Why not come and join us?

Wednesday 19 October 2011

Putting the squeeze on

We still had some apples left and got another chance to borrow the Dig In apple press, so we did some more apple squeezing today. It also meant that Windmill volunteers could really get to know how to run a press and how to prepare the fruit so they will be able to do the whole thing themselves if needed.

Ellis and Helen make a good team using the scratter to crush the apples

After pressing the juice, we essentially just gave it away to anyone who was passing or working on the other allotments. This seemed to go down well!

Pete enjoys a taste of our apple juice.

Hugh liked the juice so much he took some home for later.

Well done to Helen and Ellis, who basically did all the hard work as Tracey swanned around passing out the pressed juice. Jools wasn't able to come in today, so we saved her some.

Helen finds even more melons than we thought we had.

We also harvested all the shark's fin melons, as a frost was forecast. After the session, we took some of the best ones over to the Chinese Welfare Association. They were delighted to get them, but told us that the ones grown in China are 3 times the size of ours!

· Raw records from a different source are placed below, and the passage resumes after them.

Calculated properties

PET-OMAD-S (machine-learned potential) predicts that tetragonal SrAg₂Sn₂ (I4/mmm) has an atomic volume of 24.8 A^3/atom. In experiments on it, the volume is 25.58 Å³/atom (diffraction).

PBE predicts that CaHF (F-43m) (on the lattice of CdHF) has a theoretical energy gap of 4.73 eV.

r2SCAN gives rhombohedral ScZnAlO₄ (R3m) ((0001)-plane biaxial strain: -1.2%) an atomic volume of 10.6 A^3/atom.

PBE gives Hf4AlN3 (P63/mmc) a DOS within ~0.4 eV of EF of 0.225 states/eV per atom.

GW (G0W0@PBE) gives 2H β-GaSe a theoretical lowest direct bandgap of 1.792 eV. Experiment gives it a smallest direct gap of 1.97 eV (powder, diffuse reflectance).

PBE+D3(BJ) predicts that trigonal MoReS₃Se (P3m1) has an atomic volume of 17.5 A^3/atom.

CHGNet 0.3.0 (machine-learned potential) predicts that Cd2STe (P4/mmm) has an atomic volume of 25.5 A^3/atom.

GW (G0W0@PBE) gives cubic KNaSbNbO₆ (F-43m) ((110)-plane biaxial strain: +3%) a theoretical energy gap of 3.17 eV.

LDA gives tetragonal GeSi₅N₈ (I-4) a formation energy of -1.18 eV/atom.

GW (G0W0@PBE) predicts that tetragonal HfZrO₄ (I-4m2) has a theoretical lowest direct bandgap of 6.211 eV.

rev-vdW-DF2 gives PbSnO3 (Cmcm) a theoretical energy gap of 1.85 eV. When PbSnO3 (Fd-3m) is measured, the band gap is 2.8 eV (powder, UV-vis diffuse reflectance).

PBE gives orthorhombic Sc₃Fe₄Ge₄ (Immm) a largest local magnetic moment (spin contribution) of 1.900 Bohr magnetons.

LDA predicts that monoclinic CrPdOSe (Pm) has a minimum first-shell coordination distance d_min of O of 1.934 Å and a maximum distance from O to its first-shell neighbors of 2.031 Å.

PBEsol gives trigonal WNbAl₁₀ (P312) (under uniaxial strain of -3% in the [0001] direction, other dimensions fixed) a total energy per atom referenced to zero strain of 12.27 meV per atom and a uniaxial stress σ (positive in tension) of -8.531 GPa.

PET-OMAD-S (machine-learned potential) predicts that wurtzite InSb (P6₃mc) ((0001)-plane biaxial strain: -2%) has a frequency of the lowest Γ-point optical mode (negative values denote imaginary frequencies) of 32.42 1/cm.

PBE predicts that monoclinic Ag₁₁CuSn₄ (Pm) has a minimum first-shell coordination distance d_min of Ag of 2.886 Å and a maximum distance from Ag to its first-shell neighbors of 3.143 Å.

The Chinese Community were pleased with the melons and promise us the recipe for making them into soup.
Later this afternoon, Tracey went to the after-school group at the Nottingham University Samworth Academy (NUSA) to finish off pressing the apples and give them some more advice on their new fruit and vegetable plot. The pupils all did very well and although they immediately thought about how big industrial machines would be able to do the work, they were still very enthusiastic about juicing using good old-fashioned human muscle power. We also helped them try out safe cutting techniques, so lots of good learning went on.

NUSA pupils getting the juice going.
Thank you again to the Dig In Community Allotment for lending us the apple press and scratter.